Friday, July 27, 2012

Sesame Street Figures "Palisades-Style" Grover and Oscar

So there was this great company called Palisades Toys. They made some great collectible toys including the Muppets before they went out of business in 2006. I have many of the figures in my office, except for several hard to find figures or way unbelievably expensive figures (they have all gone up in value). One of the Muppets I didn't have was part of Dr. Teeth's Electric Mayhem band, Zoot the saxophone player. Back in January I decided to make one. I looked online for some ideas and found a light as air modelling compound that air dries called Cloud Clay. So, I embarked on making one, I even took pictures of the process. After I sculpted it, I painted it using acrylic paint. Unfortunately, I had a file issue that corrupted all the photos between January and March on my tablet. But here are a couple photos of the finished product.




The problem was when it dries it sort of puffs up, softening any detail you have sculpted into it. So, while I was somewhat happy with Cloud Clay "Zoot", I wasn't ready to make any more figures. That is, until I ran across a post on Lance Cardinal's blog. I found his blog awhile ago and loved the Palisades-size Muppet Theater he designed and built. You can see all about it here. Every once in awhile I'll go check out what he is working on, great artist, great maker of cool stuff.

That's when I saw Wembly. His post, here, of how he created a Palisades-style head of a Fraggle, one of the "Muppet" extended family Palisades hadn't gotten to yet. After reading his process using Polymer Clay, which I had never heard of, I was inspired to say the least.

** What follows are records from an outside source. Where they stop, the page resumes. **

Relaxed structures: WMo

In WMo, every Mo atom was replaced by Nb, Ta or Re. Each began in the structure of WMo, and the atoms and the lattice relaxed within its symmetry.

WMo (Cmmm), relaxed in r2SCAN (VASP):
{"group": "Cmmm", "cell": {"a": 3.152, "b": 4.465, "c": 4.465}, "sites": [["Mo", "2a", 0, 0, 0], ["W", "2c", 0, 0.5, 0.5]]}

WTa (Cmmm), relaxed in r2SCAN (VASP):
{"group": "Cmmm", "cell": {"a": 3.222, "b": 4.609, "c": 4.503}, "sites": [["Ta", "2a", 0, 0, 0], ["W", "2c", 0, 0.5, 0.5]]}

WRe (Cmmm), relaxed in PBE (GPAW):
{"group": "Cmmm", "cell": {"a": 3.142, "b": 4.472, "c": 4.43}, "sites": [["Re", "2a", 0, 0, 0], ["W", "2c", 0, 0.5, 0.5]]}

WNb (Cmmm), held on the lattice of WMo, relaxed in PBE (GPAW):
{"group": "Cmmm", "cell": {"a": 3.167, "b": 4.487, "c": 4.488}, "sites": [["Nb", "2a", 0, 0, 0], ["W", "2c", 0, 0.5, 0.5]]}

WNb (Cmmm), held on the lattice of WMo, relaxed in r2SCAN (VASP):
{"group": "Cmmm", "cell": {"a": 3.152, "b": 4.465, "c": 4.465}, "sites": [["Nb", "2a", 0, 0, 0], ["W", "2c", 0, 0.5, 0.5]]}

Relaxed structures: TiTa2NbAl12

One point defect at a time was put into TiTa2NbAl12: Al vacancy (site 1 of 6); Nb-on-Al antisite (site 5 of 6). The perfect cell has 32 atoms. Its lattice was held, and the atoms relaxed.

A neutral Al vacancy (site 1 of 6) in TiTa2NbAl12 (Pmmm), 32-atom cell, relaxed in PBE (VASP):
{"group": "Cmmm", "cell": {"a": 7.699, "b": 17.219, "c": 7.703}, "sites": [["Al", "2a", 0, 0, 0], ["Al", "2b", 0, 0.5, 0], ["Al", "2c", 0, 0.5, 0.5], ["Al", "8m", 0.25, 0.25, 0.2532], ["Al", "8n", 0, 0.1219, 0.253], ["Al", "8n", 0, 0.3753, 0.2511], ["Al", "8p", 0.2492, 0.1246, 0], ["Al", "8q", 0.246, 0.1221, 0.5], ["Nb", "4i", 0, 0.2496, 0], ["Ta", "8o", 0.2475, 0.5, 0.2484], ["Ti", "4j", 0, 0.2491, 0.5]]}

A neutral Nb-on-Al antisite (site 5 of 6) in TiTa2NbAl12 (Pmmm), 32-atom cell, relaxed in PBE (VASP):
{"group": "Cmmm", "cell": {"a": 7.699, "b": 17.219, "c": 7.703}, "sites": [["Al", "2b", 0, 0.5, 0], ["Al", "2c", 0, 0.5, 0.5], ["Al", "2d", 0, 0, 0.5], ["Al", "8m", 0.25, 0.25, 0.2532], ["Al", "8n", 0, 0.1238, 0.2529], ["Al", "8n", 0, 0.374, 0.2516], ["Al", "8p", 0.2466, 0.376, 0], ["Al", "8q", 0.2482, 0.3737, 0.5], ["Nb", "2a", 0, 0, 0], ["Nb", "4i", 0, 0.2493, 0], ["Ta", "8o", 0.2437, 0.5, 0.2551], ["Ti", "4j", 0, 0.2478, 0.5]]}
Relaxed structures: Im-3m Na(100) on Pm-3m YPt3(111)

5 cells of Na(100) on 3 of YPt3(111), with [01-1] along [10-1]; the film is strained by +1.6% and −2.3% in the plane and +1.1% along its normal. The learned potential PET-MAD placed the film on the substrate, for up to three pairs of terminations. DFT then relaxed up to 6 Å on each side of the interface, with the rest of the substrate held and the rest of the film rigid, and the same atoms of each slab alone.

The interface (Na30Pt45Y15), relaxed in r2SCAN+rVV10:
90
Lattice="5.7816 0 0 -2.8908 15.0211 0 0 0 35.84" pbc="T T F"
Y -0.003 3.342 6.79
Y 2.888 8.349 6.79
Y -0.003 13.356 6.79
Pt 1.435 0.833 7.016
Pt 4.347 0.832 7.017
Pt 2.889 3.358 7.018
Pt 1.456 5.839 7.017
Pt 4.326 5.84 7.016
Pt -0.002 8.365 7.018
Pt -1.435 10.846 7.017
Pt 1.435 10.847 7.016
Pt 2.889 13.372 7.018
Y 0 0.002 9.329
Pt 1.426 2.517 9.321
Pt 4.354 2.518 9.321
Pt 0 4.988 9.322
Y 2.891 5.009 9.329
Pt 1.463 7.525 9.321
Pt 4.317 7.524 9.321
Y 0 10.016 9.329
Pt 2.89 9.995 9.322
Pt -1.427 12.532 9.321
Pt 1.426 12.531 9.321
Pt 0 15.002 9.322
Pt 0 1.669 11.671
Y 2.891 1.669 11.671
Pt 1.445 4.173 11.671
Pt 4.336 4.173 11.671
Y 0 6.676 11.671
Pt 2.891 6.676 11.671
Pt -1.445 9.18 11.671
Pt 1.445 9.18 11.671
Pt 0 11.683 11.671
Y 2.891 11.683 11.671
Pt -1.445 14.187 11.671
Pt 1.445 14.187 11.671
Pt 1.442 0.819 14.014
Pt 4.353 0.822 14.024
Y 0.013 3.333 14.033
Pt 2.905 3.346 14.024
Pt 1.461 5.829 14.018
Pt 4.32 5.835 14.019
Y 2.875 8.349 14.041
Pt -0.011 8.353 14.016
Pt -1.438 10.843 14.021
Pt 1.432 10.839 14.021
Y 0 13.347 14.046
Pt 2.894 13.355 14.024
Pt 1.507 2.465 16.344
Pt -0.002 5.008 16.337
Pt 1.399 7.478 16.35
Pt 4.301 7.516 16.344
Pt 4.381 2.503 16.355
Y 2.891 4.995 16.439
Y 0 10.003 16.416
Pt 2.891 10.03 16.376
Pt -1.444 12.5 16.384
Pt 1.459 12.504 16.363
Y -2.871 15.005 16.419
Pt 0.021 15.013 16.372
Na 3.087 1.651 18.714
Na 0.271 3.38 18.7
Na -0.268 6.612 18.688
Na 2.702 8.339 18.721
Na 2.832 11.712 18.776
Na 0.056 13.316 18.782
Na 0.475 0.226 20.325
Na -0.492 9.792 20.299
Na 4.048 3.874 21.17
Na 1.654 6.235 21.229
Na 3.889 0.38 22.621
Na 1.843 9.724 22.63
Na -1.457 12.534 22.572
Na 1.19 3.095 22.798
Na -1.255 6.993 22.805
Na 1.422 0.538 25.101
Na 4.313 3.542 25.101
Na 1.422 6.546 25.101
Na -1.469 9.55 25.101
Na 1.422 12.555 25.101
Na 4.305 0.527 27.2
Na 1.414 3.531 27.2
Na 4.305 6.536 27.2
Na 1.414 9.54 27.2
Na -1.477 12.544 27.2
Na 1.415 0.53 29.33
Na 4.306 3.535 29.33
Na 1.415 6.539 29.33
Na -1.476 9.543 29.33
Na 1.415 12.547 29.33

The strained slab of Im-3m Na(100) alone (Na30), relaxed in r2SCAN+rVV10:
30
Lattice="5.7816 0 0 -2.8908 15.0211 0 0 0 24" pbc="T T F"
Na 4.311 0.533 6.726
Na 1.427 3.535 6.703
Na 4.311 6.55 6.705
Na 1.419 9.564 6.71
Na -1.474 12.562 6.717
Na 1.414 0.541 8.888
Na 4.31 3.536 8.879
Na 1.417 6.544 8.877
Na -1.478 9.547 8.883
Na 1.415 12.561 8.887
Na 4.305 0.538 10.967
Na 1.417 3.546 10.967
Na 4.305 6.543 10.966
Na 1.41 9.552 10.967
Na -1.479 12.552 10.965
Na 1.413 0.539 13.067
Na 4.303 3.543 13.067
Na 1.413 6.547 13.067
Na -1.478 9.551 13.067
Na 1.413 12.556 13.067
Na 4.295 0.528 15.167
Na 1.404 3.532 15.167
Na 4.295 6.537 15.167
Na 1.404 9.541 15.167
Na -1.487 12.545 15.167
Na 1.406 0.531 17.297
Na 4.296 3.536 17.297
Na 1.406 6.54 17.297
Na -1.485 9.544 17.297
Na 1.406 12.548 17.297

I decided I would try to make Grover. About the time Palisades closed, they were planning on doing a run of Sesame Street figures. They had however made a Super Grover which they released at San Diego Comic Con. You can see a photo of the figure here at Muppet Central. You can still find Super Grover online at eBay and others, but he runs about $200. Too steep for my wallet, but I had always wanted one. That's why I chose him.  His construction went so much smoother than I thought, I started immediately working on an Ernie head and Oscar the Grouch. In just a few days, I finished both Grover and Oscar, painting them both. Polymer clay is sort like moldable PVC and then you bake it for it to set. Then you can paint it with acrylic paints. What follows are several photos I took of the process.

Grover's head takes shape.

I used 20 gauge wire for some stability in Grover's legs, arms and neck/head.


It took little effort to get him to stand correctly, with no assistance.


Grover's Cooking!

I really like the unpainted sculptures....a lot!

The start of Oscar's head, no detail.

Ernie has gotten shelved, since I think his head is too wide and his nose should be rounder.

I baked Oscar's trashcan separately.

I started baking Oscar with his trashcan, but there seemed to be some wisps of smoke, so I removed the previously cooked trash can.

Oscar and Grover baked and ready for painting.

These are a couple Palisades Toys (Gonzo and Beaker) which I used for sizing and comparison.

Grover's base paint was dark blue, filling in all the cracks I detailed.

Oscar wants in.

Oscar's in his can and ready for his close-up. I eventually worked more on his pupils.

Here they both are and ready to go up on my shelf.
So, I am very happy with Polymer Clay and how it doesn't change size when it bakes allowing great detail to be made in my sculpts. I am going to probably work on Ernie and Bert next, and someday work on Big Bird, The Count, Snuffleupagus, Harry the Monster and Cookie Monster! As for Ernie, I also plan on doing two versions, one regular and one in his tub with his rubber duckie and bubble overflowing.